One persistent theme of the past decade has been underperformance in European stocks compared to U.S. stocks. This is reflected in differences between the two economies. The European Union (E.U.) has grappled with deflation and barely positive growth for a number of years with brief periods of anemic growth. While US growth and inflation rates are far from dynamic, deflation nor negative growth has ever really been an imminent threat.
One contributing factor to this difference are fiscal deficits which have been anywhere between $500 billion and a $1 trillion in the U.S. In the E.U., there is no mechanism for fiscal deficits and the only tool is monetary policy. The European Central Bank (ECB) has been aggressive in lowering rates and using its tool to suppress bond yields even for countries with shaky finances and growth rates. It's been so successful that there are head-scratching examples like Spain's 10Y note yielding 0.27%, and Greece's 10Y debt yielding 1.72%. Both yields are lower than the US 10Y note at 1.8%.
Stock Market Performance
It seems that this aggressive monetary efforts are beginning to yield fruit as European stocks have begun to outperform against U.S. stocks. While the S&P 500 sits 5 points below its July high of 3,029, the DAX, the German stock market, exceeded its July high two weeks ago and is almost 3% higher from those levels.

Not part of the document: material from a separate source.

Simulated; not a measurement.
{"property": "migration barrier of a dopant or an impurity", "host": "TiO2", "host_structure": "anatase", "guest": "K", "defect": "interstitial K", "charge": 1, "unpaired_electrons": 0, "choice_of_charge": "Only this charge was tried. It needn't be the stable one at a given Fermi level.", "definition": "The highest point of the lowest path that was found on which the guest can travel without end in at least one direction, counted from the defect's lowest form (a form is a relaxed local minimum), at a fixed charge and spin. As for diffusion in equilibrium, the path needn't pass through that form, though a guest that starts there has to get out of it first. The guest may take a host atom's site while that atom stays beside it (within 3.3 Å for the lowest form, unless the path has a lower one, and about 4.7 Å on the way, or 0.3 Å more in the larger cell). It leaves out the energy to form the defect, and any trapping at others.", "method": "Plane-wave PAW DFT in our DFT code, on the host's r²SCAN lattice, with the supercell fixed and all atoms free. Forms were relaxed from many starts and joined by climbing-image elastic bands, in r²SCAN at 420 eV, in 96 sites with one mean-value k-point. The search then went on from its low forms and hops in 216 sites with one mean-value k-point. In all it took 65 relaxations and 44 bands in r²SCAN. r²SCAN's barrier is from single points on the deciding structures, at 520 eV with 2×2×2 k-points. HSE06's adds to each of those the change from r²SCAN to HSE06 in the 96-site cell, where both relaxed the forms and the bands. HSE06 had no search of its own. The barrier has no spin polarisation. Single points at 420 eV, with the searches' k-points, then tested the lowest form and the highest saddle against r²SCAN's triplet and, if that lay under 2.5 eV above, against a start with opposite spins. Warnings about magnetism can come from those. A charged cell has a uniform background, and no correction, which would nearly cancel in a barrier. There is no zero-point, thermal, spin–orbit or added dispersion term.", "known_errors": "Against measured barriers of interstitials, r²SCAN missed 13 in covalent semiconductors, mostly silicon, by 0.11 eV on average (at worst 0.75 too low); 5 of H, Li and He in TiO₂, SnO₂ and In₂O₃ by 0.42 eV on average (at worst 1.15 too low); and 10 loosely measured ones, most in nitrides, by 0.43 eV on average (at worst 1.15 too low). HSE06 did about as well. None was of a halogen or in HfO₂, ZrO₂ or Al₂O₃, and a measured barrier can include trapping or be along a harder direction. The search can miss a lower form or path. A second one, with other random starts and twice the effort, moved 3 of 97 barriers by over 0.1 eV. VASP, on the same structures, came within 0.02 eV of 18 r²SCAN barriers of closed-shell defects in hosts with a gap, on average, and 0.11 at worst.", "migration_barrier_eV": {"r2SCAN": 0.77, "HSE06": 0.71}, "r2SCAN_barrier_is_for_travel": "in all three dimensions", "directions": {"about": "These are r²SCAN's as relaxed, and those by extent count from form A. Directions and planes are in the conventional cell, and stand for their equivalents, which together may span more dimensions than one path does. All but the lowest had a lighter search, and so are upper bounds.", "r2SCAN_barriers_by_extent_of_travel_eV": {"in all three dimensions": 0.78}}, "path": {"about": "Structures and energies here are r²SCAN's as relaxed, before the final single points, and energies count from form A. A letter stands for all of a form's copies by symmetry, and a hop may be taken either way. Up to five of the lowest forms are listed, with those on the path. Other atoms than those named may lie well off their sites.", "forms": {"A": {"r2SCAN_energy_eV": 0.0, "is": "K between the sites. Nearest to the guest are 5 O at 2.27 to 2.36 Å, 2 Ti at 2.74 Å and 4 O at 2.78 to 2.79 Å."}, "B": {"r2SCAN_energy_eV": 0.66, "is": "K between the sites, with a displaced Ti atom 3.2 Å from it. Nearest to the guest are 2 O at 2.29 to 2.32 Å and 4 O at 2.58 to 2.77 Å."}, "C": {"r2SCAN_energy_eV": 0.74, "is": "K between the sites, with a displaced Ti atom 3.3 Å from it. Nearest to the guest are 8 O at 2.29 to 2.80 Å and 1 Ti at 2.74 Å."}}, "hops": [{"hop": 1, "between": ["A", "A"], "largest_moves": "K by 2.0 Å", "r2SCAN_energies_along_it_eV": [0.0, 0.29, 0.78, 0.45, 0.11, 0.0], "is_the_highest": true}], "a_sequence_of_hops_that_repeats": [1], "at_the_highest_saddle": "Nearest to the guest are 6 O at 2.22 to 2.41 Å and 4 Ti at 2.72 Å."}, "r2SCAN_as_relaxed_by_sites_in_the_supercell_eV": {"96": 0.75, "216": 0.78, "96, for the larger cell's form and saddle": 0.76}, "structures": {"about": "The cells are the host's r²SCAN ones. The atoms are those within 4.5 Å of the guest, in Å from it, as r²SCAN relaxed them. The saddle needn't lie beside the lowest form.", "space_group": "I4_1/amd (141)", "conventional_cell_ang": [[3.778, 0.0, 0.0], [0.0, 3.778, 0.0], [0.0, 0.0, 9.583]], "supercell_ang": [[0.0, 11.334, -9.583], [-11.334, 0.0, -9.583], [-11.334, 0.0, 9.583]], "lowest_form": ["K 0.00 0.00 0.00", "O 0.00 0.00 2.27", "O 2.21 0.00 -0.71", "O -2.21 0.00 -0.72", "O 0.00 1.96 -1.30", "O 0.00 -1.96 -1.30", "Ti -2.03 0.00 1.84", "Ti 2.03 0.00 1.83", "O -1.84 1.76 1.12", "O -1.84 -1.76 1.12", "O 1.84 1.76 1.12", "O 1.84 -1.77 1.12", "Ti -2.04 1.88 -0.93", "Ti -2.04 -1.88 -0.93", "Ti 2.04 1.88 -0.93", "Ti 2.04 -1.88 -0.92", "O 0.00 0.00 -3.60", "Ti 0.00 1.92 -3.19", "Ti 0.00 -1.92 -3.19", "O 1.94 1.91 -2.86", "O -1.94 1.91 -2.86", "O 1.94 -1.91 -2.86", "O -1.94 -1.91 -2.86", "Ti 0.00 0.00 4.09", "O 1.97 0.00 3.69", "O -1.97 0.00 3.70", "O 0.00 3.70 1.99", "O 0.00 -3.70 1.99", "O -1.92 3.75 -0.38", "O -1.92 -3.75 -0.38", "O 1.92 3.75 -0.38", "O 1.92 -3.75 -0.38", "O -3.84 0.00 2.05", "O 3.84 0.00 2.05", "Ti -1.87 3.71 1.57", "Ti -1.87 -3.71 1.57", "Ti 1.88 3.71 1.57", "Ti 1.88 -3.71 1.57"], "highest_saddle": ["K 0.00 0.00 0.00", "O 0.00 -1.25 1.83", "O 0.00 1.25 -1.83", "O -2.06 0.89 0.86", "O -2.06 -0.89 -0.86", "O 2.06 0.89 0.86", "O 2.06 -0.89 -0.86", "Ti -2.12 -1.00 1.37", "Ti 2.12 1.00 -1.37", "Ti -2.12 1.00 -1.37", "Ti 2.12 -1.00 1.37", "O 0.00 2.66 1.58", "O 0.00 -2.66 -1.58", "O -1.96 -2.80 0.77", "O -1.96 2.80 -0.77", "O 1.96 -2.80 0.77", "O 1.96 2.80 -0.77", "Ti -1.91 2.75 1.22", "Ti -1.91 -2.75 -1.22", "Ti 1.91 -2.75 -1.22", "Ti 1.91 2.75 1.22", "Ti 0.00 -0.99 3.61", "Ti 0.00 0.99 -3.61", "O -1.98 0.93 -3.25", "O -1.98 -0.93 3.25", "O 1.98 -0.93 3.25", "O 1.98 0.93 -3.25", "O 0.00 0.91 4.01", "O 0.00 -0.91 -4.01", "O -3.89 -1.03 1.65", "O -3.89 1.03 -1.65", "O 3.89 1.03 -1.65", "O 3.89 -1.03 1.65"]}, "warnings_in_any_run_including_those_set_aside": {"cutoff_below_recommended": "The cutoff of 420 eV is below the recommended 500 eV.", "barrier_in_doubt": "The path is highest at an end point, so it has no barrier, to the accuracy of force_tolerance.", "lost_moment": "An atom or the cell lost its initial magnetic moment."}, "run_times": ["a first look at one charge, with several r²SCAN relaxations side by side, in our DFT code (97 atoms): 163 s on 16 vCPUs (AMD EPYC).", "a stretch of the search, which is many r²SCAN relaxations and elastic bands, in our DFT code, 2 runs (97 to 217 atoms): 1,735 to 3,856 s each on 16 vCPUs (AMD EPYC).", "r²SCAN single point, in our DFT code, 2 runs (97 atoms): 23 to 26 s each on 16 vCPUs (AMD EPYC).", "r²SCAN single point, at the higher cutoff and on the finer mesh, in our DFT code, 2 runs (217 atoms): 195 to 215 s each on 16 vCPUs (AMD EPYC).", "relaxations in r²SCAN and then in HSE06, in our DFT code (97 atoms): 116 s on 16 vCPUs (AMD EPYC).", "elastic bands in r²SCAN and then in HSE06, with their ends' relaxations, in our DFT code (97 atoms): 274 s on 16 vCPUs (AMD EPYC).", "HSE06 single point, in our DFT code (97 atoms): 79 s on 16 vCPUs (AMD EPYC).", "r²SCAN single points that test a closed shell against spin-polarised states, in our DFT code, 3 runs (97 to 217 atoms): 55 to 297 s each on 16 vCPUs (AMD EPYC)."]}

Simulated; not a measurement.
{"formula": "NiSn2", "space_group": "Fm-3m", "property": "Mössbauer parameters", "of": {"nucleus": "119Sn"}, "method": {"name": "r²SCAN", "program": "dft", "known_error": "In our tests its isomer shifts missed 27 measured ones by 0.12 mm/s on average, and its splittings were typically a quarter off, and too large for tin(II)."}, "notes": ["The parameters are for atoms at rest. Velocities are for the γ ray of 23.87 keV.", "The isomer shift is against CaSnO₃ or SnO₂, from the density at the nucleus by a straight line that is fitted to the measured shifts of 27 sites. How well it ranks similar crystals hasn't been tested.", "The values leave out spin–orbit coupling.", "The remaining notes are on the crystal's structure and ground state.", "r²SCAN puts grey tin, the reference for Sn, about 0.1 eV per atom too far below white tin, the metal (against the real difference in Mehl et al., arXiv:2010.07168). So a metal's formation energy can be about 0.1 eV too high for each Sn atom, as our fit to measured intermetallics also finds, with a wide scatter. That changes its energy above the hull only where elemental Sn is a competing phase."], "caution": "The crystal's structure or ground state is in some doubt; see the notes after the results.", "values": {"sites": {"Sn": {"isomer_shift_mm_per_s": 1.98, "quadrupole_splitting_mm_per_s": 0}}}, "structure": {"cell": {"a": 6.222}, "sites": [["Ni", "4a", 0, 0, 0], ["Sn", "8c", 0.25, 0.25, 0.25]], "relaxed_in": "r²SCAN", "starting_structure": "a calculated one from the Alexandria database"}, "ground_state": {"method": "r²SCAN", "program": "dft", "energy_above_hull_meV_per_atom": 11, "magnetic_order": "none"}, "notes_on_the_results": {"notes": ["By Löwdin's projections, Sn's valence shell holds 1.46 s and 2.67 p electrons. These counts move charge from anions to cations, so they compare only between sites with like neighbours, and to about 0.03 electron. In a few test crystals an s electron was worth about +3.6 mm/s of shift, and a p electron −0.4.", "The remaining notes are on the crystal's structure and ground state.", "Learned potentials relaxed some other structures of this formula and put them higher, and DFT didn't calculate them, so one may still be lower."]}, "run_times": {"this_property": ["r²SCAN single point with electric field gradients, 2 runs (3 atoms): 8 s (19×19×19 k-mesh) and 15 s (26×26×26 k-mesh) on 4 vCPUs (AMD EPYC).", "r²SCAN single point (3 atoms, 15×15×15 k-mesh): 5 s on 4 vCPUs (AMD EPYC).", "Together these used 1.9 vCPU-minutes."]}}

Since 2011, the S&P 500 (SPY) has outperformed the German stock market almost 80% of the time. However, there have been brief periods, where the DAX outperformed for months. These are late-2011 to early 2014, late-2014 to mid-2015, and mid-2016 to mid-2017. All of these time periods have notable similarities to the current market.
All of these represented time periods, where the broader market was strong from a price perspective but plagued by geopolitical worries dampening investor enthusiasm. The excess bearish sentiment prevented stocks from falling too far and created ripe conditions for future gains, when a bullish catalyst presented itself.
Looking Forward
Although it's counterintuitive, outperformance in European stocks is a bullish omen for stocks. It indicates that liquidity is plentiful and risk appetites are healthy. As long as this outperformance continues, bulls should feel emboldened to buy breakouts and pursue bullish strategies, while bears should be selective and manage risk aggressively.
What's interesting is that stocks are anticipating some sort of positive economic developments in Europe whether that's due to more aggressive monetary policy, fiscal initiatives, or the business cycle turning. Currently, the economic data has been lousy, as exporters in the country have been a victim of the trade war slowing international trade. Over the longer-term, this trend and divergence deserve continued attention.